Combing through firm’s history thanks to age-old steam picture

GB Kent Brushes' Foden steam lorry in the 1920s
GB Kent Brushes' Foden steam lorry in the 1920s

Reader’s near century-old picture charts GB Kent Brushes’ delivery method 150 years on from founding of famous firm.

Last week’s Heritage section looked way back to 1777, during the reign of George III, and when William Kent recognised a great business opportunity to establish G B Kent & Sons, manufacturers of brushes of the very best quality.

Even from those very early days the brushes were all hand-made, exhibiting workmanship of the very highest standard. Believe it or not, the original method of delivery to their customers was by pack horses!

But thanks to reader Rod Hepburn we know how they delivered in the 1920s thanks to this great picture which shows one of the firm’s Foden steam lorries.

They can be seen at this year’s Marsworth Steam Rally on June 21, where Rod will be regaling the crowds with tales of all things steam.

G B Kent & Sons had grown rapidly, and, by 1882, it employed more than 600 people.

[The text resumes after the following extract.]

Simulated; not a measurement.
{"material": "R-3c AlF₃(01-12) on Cmc2₁ Ge₂ON₂(010)", "family": "junctions of semiconductors and insulators", "design": {"substrate": "Ge2ON2", "film": "AlF3", "fit": 1}, "method": "One abrupt interface between two stoichiometric slabs in vacuum, at 0 K, with the film strained to the substrate. Indices are on the axes of each space group's standard setting. Each crystal was relaxed beforehand in r²SCAN+rVV10 in VASP. The learned potential PET-MAD ranked its faces and endings, and with D3 chose the arrangement, and but for magnetic metals and some other magnets set the film's thinning and inner displacements and each slab's far face, which DFT holds as they are. r²SCAN+rVV10 in our DFT code (PAW, 480 eV, dipole correction) relaxed up to 6 Å on each side of the interface, and the same atoms of each slab alone, for up to three pairs of endings. The values are those of the pair with the highest work of separation less the cost of its two cuts, which is the potential's less what the bare slabs gain in DFT. Band edges are those of the unstrained bulk crystals in HSE06, plus any spin–orbit shift from r²SCAN in VASP, lined up by the atoms' potentials in each slab's middle, and followed to the interface along any field there.", "check_against_measurements": {"summary": "The valence offsets were compared with published measurements on 103 pairs, whatever face was measured, and the conduction offsets on 40, many of them derived from measured gaps. They were 0.91 and 0.93 eV off (root mean square). Half of the valence offsets were within 0.38 eV, but 19 missed by over 1 eV, and the worst by 3.9 eV. Sorted afterwards, those with a face that is said to be made neutral by a partly filled plane, or with a warning of a field, did no better than predicting no change, and those with a gap of over 6 eV were about 1.2 eV off. The work and the dipole are unchecked. About a fifth of the library was added after this comparison: most of its magnets, ordered alloys and semimetals, every crystal of over 24 atoms, and those with Pr, Nd or a noble gas.", "properties": {"valence offset": {"bar": "missed, with a mean error in a change of 0.92 eV, against a bar of 0.35 and 1.76 for predicting no change", "least_change_taken_as_resolved": "0.95 eV"}, "conduction offset": {"bar": "missed, with a mean error in a change of 0.70 eV, against a bar of 0.35 and 1.42 for predicting no change", "least_change_taken_as_resolved": "0.95 eV"}}}, "known_limit": "Our DFT code often warns that a k-mesh, which is shifted off Γ, lacks the crystal's symmetry. For 107 bulk crystals with that warning, the HSE06 gaps were within 0.1 eV of VASP's. Its effect on the slabs is untested.", "warnings": ["Nothing tests how far the two crystals would react in time, or whether this interface could be grown. Other faces, endings or oxygen contents can give very different values."], "caution": "Some of these results are doubtful; see the notes after them.", "substrate": {"formula": "Ge2ON2", "space_group": "Cmc2_1", "lattice_lengths_A": [9.301, 5.747, 5.109], "face": "(010)", "cells_in_the_ending": 1, "outer_planes_before_relaxing": "Ge₂N₂, O₂ at 0.7 Å, Ge₂N₂ at 1.3 Å, Ge₂N₂ at 2.9 Å", "on_the_relaxed_bare_face": "each element's outermost atom lies at a depth of 0.0 Å for O, 0.0 Å for N and 0.4 Å for Ge", "hse06_gap_eV": 4.46, "r2scan_rvv10_gap_without_spin_orbit_coupling_eV": 3.38, "spin_orbit_coupling_included": true, "bare_ionisation_energy_eV": 8.01, "bare_electron_affinity_eV": 3.56}, "film": {"formula": "AlF3", "space_group": "R-3c", "lattice_lengths_A": [4.795, 4.795, 12.48], "face": "(01-12)", "cells_in_the_ending": 1, "outer_planes_before_relaxing": "F, F₂ at 1.4 Å, Al₂ at 1.7 Å, F₂ at 2.1 Å (the cut goes through a plane of F₂, and leaves it partly filled, with F)", "on_the_relaxed_bare_face": "each element's outermost atom lies at a depth of 0.0 Å for F and 1.6 Å for Al", "note": "The lattice lengths are the unstrained crystal's, and the bare levels the strained film's.", "hse06_gap_eV": 10.75, "r2scan_rvv10_gap_without_spin_orbit_coupling_eV": 9.22, "spin_orbit_coupling_included": false, "bare_ionisation_energy_eV": 13.57, "bare_electron_affinity_eV": 2.82}, "fit": "2 cells of AlF₃(01-12) on 1 of Ge₂ON₂(010), with [01-1-1] along [001], in 47.5 Å² and 166 atoms; the film is strained by +2.2% and −3.0% in the plane and −0.5% along its normal", "values": {"valence_offset_eV": -3.47, "conduction_offset_eV": 2.82, "work_of_separation_J_per_m2": 1.46, "shortest_distance_across_A": 1.79, "interface_dipole_eV": 2.08, "alignment": "straddling (type I), with the lower conduction edge in Ge₂ON₂ and the higher valence edge in Ge₂ON₂"}, "standard_errors": {}, "definitions": {"valence_offset_eV": "The film's valence edge less the substrate's.", "conduction_offset_eV": "The film's conduction edge less the substrate's.", "work_of_separation_J_per_m2": "The energy to part the interface into two relaxed slabs, with the film still strained.", "shortest_distance_across_A": "The shortest distance between an atom of the substrate and one of the film.", "interface_dipole_eV": "How far joining raises the film's levels against the substrate's, from where a common vacuum level puts them."}, "search": ["the learned potential PET-MAD, with D3's dispersion, relaxed 32 placings of 2 pairs of endings, and has a work of separation of 1.38 J/m² for this one", "Ge₂ON₂ ends, before relaxing and in one cell of its face, in Ge₂N₂, O₂ at 0.7 Å, Ge₂N₂ at 1.3 Å, Ge₂N₂ at 2.9 Å", "AlF₃ ends, before relaxing and in one cell of its face, in F, F₂ at 1.4 Å, Al₂ at 1.7 Å, F₂ at 2.1 Å (the cut goes through a plane of F₂, and leaves it partly filled, with F)"], "other_endings": ["in the same DFT with Ge₂ON₂ ending in O, Ge₂N₂ at 0.6 Å, Ge₂N₂ at 2.2 Å, O₂ at 2.9 Å (the cut goes through a plane of O₂, and leaves it partly filled, with O), which ranks 0.57 J/m² behind: valence offset −4.50 eV, conduction offset +1.79 eV, dipole +1.32 eV and work of separation 1.03 J/m², with a bare ionisation energy of 7.75 eV for Ge₂ON₂ and F–Ge nearest across (its joined cell's furthest atom, of F, moved 0.62 Å)"], "bonding": "shortest distance across 1.79 Å (F–Ge, the film's atom first); contacts within 1.17 times their covalent radii and 0.7 Å of both atoms' shortest: F–Ge 4.2 per nm² at 1.79–1.99 Å, Al–N 4.2 per nm² at 2.01–2.04 Å", "structure": {"cell_A": [[5.109, 0.0, 0.0], [0.0, 9.301, 0.0], [0.0, 0.0, 53.76]], "symbols": "N N Ge Ge O O Ge Ge N N N N Ge Ge O O Ge Ge N N N N Ge Ge O O Ge Ge N N N N Ge Ge O O Ge Ge N N N N Ge Ge O O Ge Ge N N N N Ge Ge O O Ge Ge N N N N Ge Ge O O Ge Ge N N F F F Al Al F F F F F F Al Al F F F F F F Al Al F F F F F F Al Al F F F F F F Al Al F F F F F F Al Al F F F F F F Al Al F F F F F F Al Al F F F F F F Al Al F F F F F F Al Al F F F F F F Al Al F F F F F F Al Al F F F", "substrate_atoms": 70, "positions_from_the_learned_potential_A": [[3.27, 6.45, 6.96], [3.27, 2.85, 6.96], [4.92, 6.18, 7.31], [4.92, 3.13, 7.31], [0.58, 4.65, 6.89], [2.81, 0.0, 7.67], [2.59, 7.62, 8.15], [2.59, 1.68, 8.15], [0.81, 7.23, 8.37], [0.8, 2.07, 8.37], [3.32, 1.87, 9.86], [3.32, 7.43, 9.86], [0.01, 1.63, 9.99], [0.01, 7.68, 9.99], [0.5, 0.0, 10.42], [2.97, 4.65, 10.53], [2.57, 3.02, 11.07], [2.57, 6.28, 11.07], [0.78, 2.73, 11.22], [0.78, 6.57, 11.22], [3.33, 6.56, 12.71], [3.33, 2.74, 12.71], [0.02, 6.27, 12.86], [0.02, 3.03, 12.86], [0.46, 4.65, 13.38], [3.02, 0.0, 13.42], [2.57, 7.68, 13.94], [2.57, 1.62, 13.94], [0.78, 7.39, 14.09], [0.78, 1.91, 14.09], [3.33, 1.91, 15.58], [3.33, 7.39, 15.58], [0.02, 1.62, 15.73], [0.02, 7.68, 15.73], [0.46, 0.0, 16.26], [3.02, 4.65, 16.29], [2.57, 3.03, 16.82], [2.57, 6.27, 16.82], [0.78, 2.74, 16.96], [0.78, 6.56, 16.96], [3.33, 6.56, 18.46], [3.33, 2.74, 18.46], [0.02, 6.27, 18.6], [0.02, 3.03, 18.6], [0.46, 4.65, 19.13], [3.02, 0.0, 19.16], [2.57, 7.68, 19.69], [2.57, 1.62, 19.69], [0.78, 7.39, 19.84], [0.78, 1.91, 19.84], [3.34, 1.9, 21.32], [3.34, 7.37, 21.29], [0.02, 1.6, 21.49], [0.02, 7.66, 21.49], [0.42, 9.28, 22.0], [2.91, 4.61, 21.93], [2.57, 3.01, 22.54], [2.55, 6.23, 22.47], [0.81, 2.6, 22.81], [0.8, 6.61, 22.77], [3.37, 6.58, 24.04], [3.36, 2.66, 24.16], [0.01, 6.29, 24.43], [0.03, 2.97, 24.46], [0.39, 4.64, 24.79], [2.73, 9.18, 24.69], [2.41, 7.54, 25.2], [2.37, 1.53, 25.18], [0.79, 7.22, 25.82], [0.86, 2.16, 25.88], [4.63, 2.45, 46.87], [3.64, 9.12, 45.55], [1.14, 8.72, 45.6], [4.75, 3.03, 45.3], [2.21, 0.66, 44.96], [0.79, 1.68, 44.79], [3.22, 2.1, 44.77], [2.29, 0.08, 43.33], [4.85, 8.16, 43.47], [1.36, 2.08, 42.07], [3.91, 1.58, 42.07], [2.41, 0.68, 41.64], [4.96, 3.01, 41.72], [3.45, 8.56, 41.3], [0.9, 9.06, 41.29], [5.06, 2.47, 39.95], [2.53, 1.2, 39.95], [4.13, 9.06, 38.6], [1.57, 8.57, 38.62], [0.06, 3.0, 38.23], [2.61, 0.67, 38.23], [1.1, 1.58, 37.86], [3.66, 2.08, 37.85], [2.71, 0.15, 36.51], [0.17, 8.18, 36.51], [1.77, 2.08, 35.16], [4.32, 1.59, 35.18], [2.82, 0.67, 34.79], [0.26, 3.0, 34.79], [3.85, 8.56, 34.42], [1.3, 9.06, 34.41], [0.36, 2.47, 33.07], [2.93, 1.2, 33.07], [4.57, 9.05, 31.76], [1.99, 8.54, 31.77], [0.49, 2.99, 31.31], [3.04, 0.65, 31.4], [1.53, 1.56, 30.97], [4.08, 2.06, 30.96], [3.15, 0.02, 29.73], [0.6, 8.18, 29.59], [2.2, 2.01, 28.41], [4.83, 1.56, 28.46], [3.33, 0.64, 28.12], [0.7, 7.58, 27.81], [4.33, 8.58, 27.53], [1.88, 8.98, 27.5], [3.53, 1.43, 26.53], [4.63, 7.1, 46.87], [3.64, 4.47, 45.55], [1.14, 4.07, 45.6], [4.75, 7.68, 45.3], [2.21, 5.31, 44.96], [0.79, 6.33, 44.79], [3.22, 6.75, 44.77], [2.29, 4.73, 43.33], [4.85, 3.51, 43.47], [1.36, 6.73, 42.07], [3.91, 6.23, 42.07], [2.41, 5.33, 41.64], [4.96, 7.66, 41.72], [3.45, 3.91, 41.3], [0.9, 4.41, 41.29], [5.06, 7.12, 39.95], [2.53, 5.85, 39.95], [4.13, 4.41, 38.6], [1.57, 3.91, 38.62], [0.06, 7.65, 38.23], [2.61, 5.32, 38.23], [1.1, 6.23, 37.86], [3.66, 6.73, 37.85], [2.71, 4.8, 36.51], [0.17, 3.53, 36.51], [1.77, 6.73, 35.16], [4.32, 6.24, 35.18], [2.82, 5.32, 34.79], [0.26, 7.65, 34.79], [3.85, 3.91, 34.42], [1.3, 4.41, 34.41], [0.36, 7.12, 33.07], [2.93, 5.85, 33.07], [4.56, 4.4, 31.72], [2.0, 3.89, 31.73], [0.49, 7.64, 31.33], [3.04, 5.31, 31.36], [1.53, 6.22, 30.97], [4.08, 6.72, 30.95], [3.17, 4.73, 29.64], [0.61, 3.53, 29.57], [2.13, 6.65, 28.39], [4.79, 6.2, 28.36], [3.28, 5.3, 27.96], [0.75, 2.91, 27.78], [4.37, 3.92, 27.42], [1.86, 4.31, 27.43], [3.37, 6.28, 26.44]], "relaxed_positions_A": [[3.27, 6.45, 6.96], [3.27, 2.85, 6.96], [4.92, 6.18, 7.31], [4.92, 3.13, 7.31], [0.58, 4.65, 6.89], [2.81, 0.0, 7.67], [2.59, 7.62, 8.15], [2.59, 1.68, 8.15], [0.81, 7.23, 8.37], [0.8, 2.07, 8.37], [3.32, 1.87, 9.86], [3.32, 7.43, 9.86], [0.01, 1.63, 9.99], [0.01, 7.68, 9.99], [0.5, 0.0, 10.42], [2.97, 4.65, 10.53], [2.57, 3.02, 11.07], [2.57, 6.28, 11.07], [0.78, 2.73, 11.22], [0.78, 6.57, 11.22], [3.33, 6.56, 12.71], [3.33, 2.74, 12.71], [0.02, 6.27, 12.86], [0.02, 3.03, 12.86], [0.46, 4.65, 13.38], [3.02, 0.0, 13.42], [2.57, 7.68, 13.94], [2.57, 1.62, 13.94], [0.78, 7.39, 14.09], [0.78, 1.91, 14.09], [3.33, 1.91, 15.58], [3.33, 7.39, 15.58], [0.02, 1.62, 15.73], [0.02, 7.68, 15.73], [0.46, 0.0, 16.26], [3.02, 4.65, 16.29], [2.57, 3.03, 16.82], [2.57, 6.27, 16.82], [0.78, 2.74, 16.96], [0.78, 6.56, 16.96], [3.33, 6.56, 18.46], [3.33, 2.74, 18.46], [0.02, 6.27, 18.6], [0.02, 3.03, 18.6], [0.46, 4.65, 19.13], [3.02, 0.0, 19.16], [2.57, 7.68, 19.69], [2.57, 1.62, 19.69], [0.78, 7.39, 19.84], [0.78, 1.91, 19.84], [3.34, 1.9, 21.32], [3.35, 7.36, 21.29], [0.02, 1.61, 21.49], [0.02, 7.66, 21.49], [0.44, 9.29, 22.0], [2.92, 4.61, 21.95], [2.57, 3.01, 22.56], [2.56, 6.24, 22.48], [0.81, 2.59, 22.83], [0.8, 6.62, 22.79], [3.37, 6.59, 24.05], [3.35, 2.65, 24.17], [0.01, 6.29, 24.45], [0.01, 2.97, 24.48], [0.4, 4.64, 24.8], [2.75, 9.17, 24.73], [2.4, 7.53, 25.23], [2.35, 1.52, 25.19], [0.78, 7.22, 25.85], [0.85, 2.16, 25.9], [4.63, 2.45, 46.87], [3.64, 9.12, 45.55], [1.14, 8.72, 45.61], [4.75, 3.03, 45.31], [2.21, 0.66, 44.96], [0.79, 1.68, 44.79], [3.22, 2.1, 44.77], [2.29, 0.08, 43.33], [4.85, 8.16, 43.47], [1.36, 2.08, 42.07], [3.91, 1.58, 42.07], [2.41, 0.68, 41.64], [4.96, 3.01, 41.72], [3.45, 8.56, 41.3], [0.9, 9.06, 41.29], [5.06, 2.47, 39.95], [2.53, 1.2, 39.96], [4.13, 9.06, 38.6], [1.57, 8.57, 38.62], [0.06, 3.0, 38.23], [2.61, 0.67, 38.23], [1.1, 1.58, 37.86], [3.66, 2.08, 37.85], [2.71, 0.15, 36.51], [0.18, 8.18, 36.52], [1.77, 2.08, 35.16], [4.32, 1.59, 35.19], [2.82, 0.67, 34.79], [0.26, 3.0, 34.79], [3.85, 8.56, 34.42], [1.3, 9.06, 34.41], [0.36, 2.47, 33.07], [2.93, 1.2, 33.08], [4.56, 9.06, 31.76], [1.98, 8.55, 31.77], [0.48, 2.99, 31.31], [3.03, 0.65, 31.41], [1.53, 1.57, 30.98], [4.07, 2.06, 30.96], [3.15, 0.03, 29.73], [0.58, 8.19, 29.6], [2.19, 2.01, 28.42], [4.82, 1.57, 28.46], [3.32, 0.65, 28.13], [0.69, 7.58, 27.82], [4.33, 8.59, 27.56], [1.87, 8.99, 27.52], [3.52, 1.45, 26.54], [4.63, 7.1, 46.87], [3.64, 4.47, 45.55], [1.14, 4.07, 45.61], [4.75, 7.68, 45.31], [2.21, 5.31, 44.96], [0.79, 6.33, 44.79], [3.22, 6.75, 44.77], [2.29, 4.73, 43.33], [4.85, 3.51, 43.47], [1.36, 6.73, 42.07], [3.91, 6.23, 42.07], [2.41, 5.33, 41.64], [4.96, 7.66, 41.72], [3.45, 3.91, 41.3], [0.9, 4.41, 41.29], [5.06, 7.12, 39.95], [2.53, 5.85, 39.96], [4.13, 4.41, 38.6], [1.57, 3.91, 38.62], [0.06, 7.65, 38.23], [2.61, 5.32, 38.23], [1.1, 6.23, 37.86], [3.66, 6.73, 37.85], [2.71, 4.8, 36.51], [0.18, 3.53, 36.52], [1.77, 6.73, 35.16], [4.32, 6.24, 35.19], [2.82, 5.32, 34.79], [0.26, 7.65, 34.79], [3.85, 3.91, 34.42], [1.3, 4.41, 34.41], [0.36, 7.12, 33.07], [2.93, 5.85, 33.08], [4.55, 4.4, 31.72], [1.99, 3.9, 31.73], [0.48, 7.65, 31.34], [3.03, 5.31, 31.36], [1.52, 6.23, 30.98], [4.07, 6.73, 30.96], [3.15, 4.73, 29.65], [0.61, 3.54, 29.58], [2.13, 6.65, 28.4], [4.78, 6.21, 28.38], [3.27, 5.31, 27.97], [0.74, 2.92, 27.79], [4.37, 3.94, 27.43], [1.86, 4.32, 27.44], [3.37, 6.3, 26.46]], "largest_force_eV_per_A": 0.169}, "notes_on_the_results": {"warnings": ["AlF₃'s bare levels, and so the dipole, are those of its partly filled plane, and may be far from a real surface's. So may the line-up, where the crystals hardly bond."]}, "run_times": ["structure search with the learned potential PET-MAD and D3 (166 atoms): 569 s on 16 vCPUs (AMD EPYC).", "r²SCAN+rVV10 potentials and edges of a bulk crystal in our DFT code, 2 runs (8 to 10 atoms): 5 to 9 s each on 16 vCPUs (AMD EPYC).", "HSE06 band edges of a bulk crystal in our DFT code, 2 runs (8 to 10 atoms): 10 to 33 s each on 16 vCPUs (AMD EPYC, Intel Xeon).", "r²SCAN+rVV10 relaxation of a slab in our DFT code, 5 runs (70 to 166 atoms): 36 to 650 s each on 16 vCPUs (AMD EPYC, Intel Xeon).", "r²SCAN+rVV10 single point of a slab in our DFT code, 5 runs (70 to 166 atoms): 19 to 92 s each on 16 vCPUs (AMD EPYC, Intel Xeon)."]}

They had obtained the reputation as pioneers in the use of machinery, drilling machines and bristle filling machines.

They were employers of both male and female workers, the latter of which were apparently picked ‘for the pleasing feature of comeliness’.

Kent’s moved again in 1900, this time to Farringdon Road, and it was then that they became a Public Company. They remained there until 1940, acquiring a diverse customer database.

Kent’s removed to Apsley in 1901 and had factories built alongside the river Gade, where goods were able to be delivered to their own wharf. It was in 1908 that the Companies’ horse-drawn van was taken out of service and replaced by their first motorised van.